There are identical no. in the bottom half.
So, total no.of paths are $16*2=32$

A: 
Now here the number of ways to reach from A to point 1 are 4 which can be counted manually.  Now from point 1 similarly there are 4 ways to reach point B.  But these two cases are independent of each other hence by Multiplication rule in combinatorics we have number of paths from A to B in upper part as $4*4=16$. 
Similarly in lower part there would be 16 of them.
Hence the answer would be $$16+16=32$$
A: There are two global paths: north and south. Each global path is made of $4$ connected triangles.
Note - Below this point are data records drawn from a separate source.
Simulation summary

SrMg₈Ir₄ (No. 139) by HISS -> density of states within about 0.4 eV of the Fermi level 0.411 states/eV per atom
Hg₃ZnSeTe₃ (No. 25) by DFT-r2SCAN -> shear modulus (Hill average) 15.58 GPa, Young's modulus (Hill average) 41.87 GPa, Poisson's ratio (Hill average) 0.343, longitudinal speed of sound in a polycrystal 2.993 km/s, transverse speed of sound in a polycrystal 1.462 km/s, elastic Debye temperature 153.8 K
CoPdPt₃Ni₄ (No. 42) by DFT-r2SCAN -> density 14.03 g/cm³, mean distance to the nearest neighbour 2.571 Å, lattice constant a 3.695 Å, lattice constant b 11.23 Å, lattice constant c 11.23 Å, mean distance from Pt to its 12 nearest neighbours 2.647 Å
MgFe₂ (No. 227), neutral iron-on-magnesium antisite, 24-atom supercell by GAM -> density of states within about 0.4 eV of the Fermi level 0.960 states/eV per atom, spin polarisation near the Fermi level -63.56 %, net spin moment of the cell 44.42 μB, largest spin moment on one atom 3.039 μB
Ta2Ni3 (P4/nmm), (110) surface, 8.9 Å film by DFT-r2SCAN -> density of states within about 0.2 eV of the Fermi level 0.578 states/eV per atom
Zr₂AgIn (No. 123) by DFT-r2SCAN -> lattice constant a 3.138 Å, lattice constant c 8.458 Å
Heusler TiFe₂Si by SevenNet-l3i5 (machine-learned potential) -> longitudinal speed of sound in a polycrystal 7.186 km/s, transverse speed of sound in a polycrystal 3.359 km/s, elastic Debye temperature 498.4 K
Li₄HfTi₃Rh₄Pb₄ (No. 215) by LAK -> formation energy -0.38 eV/atom
CaRh₂GaSi (No. 129), (100)-oriented surface, film thickness 6.2 Å by DFT-HSE06 -> density of states within about 0.2 eV of the Fermi level 0.349 states/eV per atom
tetragonal BiOBr (P4/nmm), sheet, 2 layers by DFT (LDA) -> electron affinity 5.07 eV
Ti₄NbCN₄ (No. 160), neutral vacant nitrogen site (site 1 of 4), 40-atom host supercell, chemical potentials taken from the elemental phases by DFT-PBEsol (remark: doubtful) -> formation energy 2.89 eV
Mg₆FeO₈ (No. 225), fluorine-for-oxygen substitution (5-fold site), 1 of 16 replaced by DFT (LDA) -> density of states within about 0.4 eV of the Fermi level 0.274 states/eV per atom, spin polarisation near the Fermi level -90.08 %, net spin moment of the cell 4.998 μB, largest spin moment on one atom 2.715 μB
Ru3Rh (Imm2), (100) surface, 4.0 Å film by DFT-r2SCAN -> density of states within about 0.2 eV of the Fermi level 1.628 states/eV per atom
CdZnS₂ (No. 26), (010)-oriented surface, film thickness 6.9 Å by HISS (remark: doubtful: it includes the strain energy of another functional's geometry) -> surface energy 0.44 J/m2
delta-WN, ruthenium-for-tungsten substitution, 1 of 18 replaced by DFT-r2SCAN -> density of states within about 0.4 eV of the Fermi level 0.436 states/eV per atom
UCdO4 (Cmmm), (010) surface, 7.1 Å film by DFT-HSE06 -> mean distance to the nearest neighbour 2.069 Å, distance between the film's outermost nuclei 6.187 Å, shortest distance between two atoms 1.966 Å
Ti₂As, film with its surfaces parallel to the (001) planes, thickness: approx. 14 Å by DFT-PBEsol -> density of states within about 0.2 eV of the Fermi level 1.038 states/eV per atom
In₇GaTe₈ (No. 5), neutral vacant tellurium site (site 4 of 4), 32-atom host supercell, chemical potentials taken from the elemental phases by DFT (LDA) (remark: doubtful: it includes the strain energy of another functional's geometry) -> formation energy 1.55 eV
InGa3P2As2 (R3m), neutral As interstitial, 48-atom cell by DFT-HSE06 (remark: doubtful) -> computed widest gap near the Fermi level 0.320 eV
SrMgCuF₈ (No. 8) by DFT-PBEsol -> formation energy -2.41 eV/atom
Hf2SnS4Se2 (P3m1), neutral S vacancy (site 3 of 4), 36-atom cell, from the pure elements by PET-MAD-S 1.6+D3(BJ) (machine-learned potential) -> formation energy 2.08 eV
Mg₃BN₃ (No. 123), carbon-for-boron substitution, 1 of 8 replaced by DFT-r2SCAN -> computed widest gap near the Fermi level 0.595 eV, computed gap between filled and empty levels 0.000 eV
GaAl2N3, (010) film, about 14 Å thick ({110} on the underlying cubic axes) by HSEsol -> ionization potential 6.60 eV
Mn₄IrPt₃Sn₄ (No. 215) by DFT-PBEsol -> bulk modulus 124 GPa
TaCoAl₂ (No. 123), (110)-oriented surface, film thickness 10.0 Å by DFT-PBEsol (remark: doubtful) -> magnetic moment 0.09 μB/atom
Ge₃AsO₄F₃ (No. 146) by rev-vdW-DF2 -> volume 16.7 Å³/atom
ZrV₂Ga₄ (No. 139), (101)-oriented surface, film thickness 12.0 Å by DFT-HSE06 (remark: doubtful: it includes the strain energy of another functional's geometry) -> surface energy 1.66 J/m2
SrScSn (P4/nmm), (100) surface, 11.9 Å film by DFT-r2SCAN -> mean distance to the nearest neighbour 3.129 Å, distance between the film's outermost nuclei 9.620 Å, shortest distance between two atoms 2.876 Å
La3AlO (Pm-3m), S substituting for O, 1 in 8 by DFT-HSE06 -> density of states within about 0.4 eV of the Fermi level 0.516 states/eV per atom
La₂Ni₃IrGe₄ (No. 115), manganese-for-nickel substitution (5-fold site), 1 of 12 replaced by SevenNet-l3i5 (machine-learned potential) -> substitution energy 1.04 eV
Na₄H₄ClF₇ (No. 8) by DFT-PBEsol (remark: doubtful) -> hole mass (harmonic mean over directions) 5.460 m_e
BiSb₅SeTe₈ (No. 1) by evGW@r2SCAN -> computed widest gap near the Fermi level 0.488 eV, computed gap between filled and empty levels 0.488 eV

For each triangle there are two paths from one vertex to each of other two vertices. So the total number of paths:
$$2×(2×2×2×2)=32.$$
That is, $2$ global paths times $4$ local paths of $2$ each.
A: In order to solve this kind of problem generally, look for constraints that let you divide the problem into simpler sub-problems.
The points $A$ and $B$ and the two midpoints of the top and bottom edges of the large square are "bottlenecks." The path can cross from one of the large triangular regions to another through one of these points, but it cannot
return through that point.
This means if your first move is into the upper half of the figure,
you cannot get into the lower half of the figure through $A,$ so the only way to get to $B$ is through the upper half of the figure.
When you get to $B$ you have to stop (not go into the lower half of the figure), because if you leave $B$ you cannot come back
(since that would be a second visit to $B$).
So you have to use either the upper half, or the lower half, but you cannot make any path that has points in both halves.
Also, once you reach the midpoint of the upper (or lower) half, you cannot go back to the part of the figure on the left.
This divides the problem into discrete sub-problems:


*

*How to choose the upper or lower half.

*How to get from $A$ to the midpoint.

*How to get from the midpoint to $B.$

*How solutions to all the other sub-problems combine into the solution of the whole problem.


Each of these sub-problems is much easier than the whole problem.
Other answers show how this method applies to this particular problem.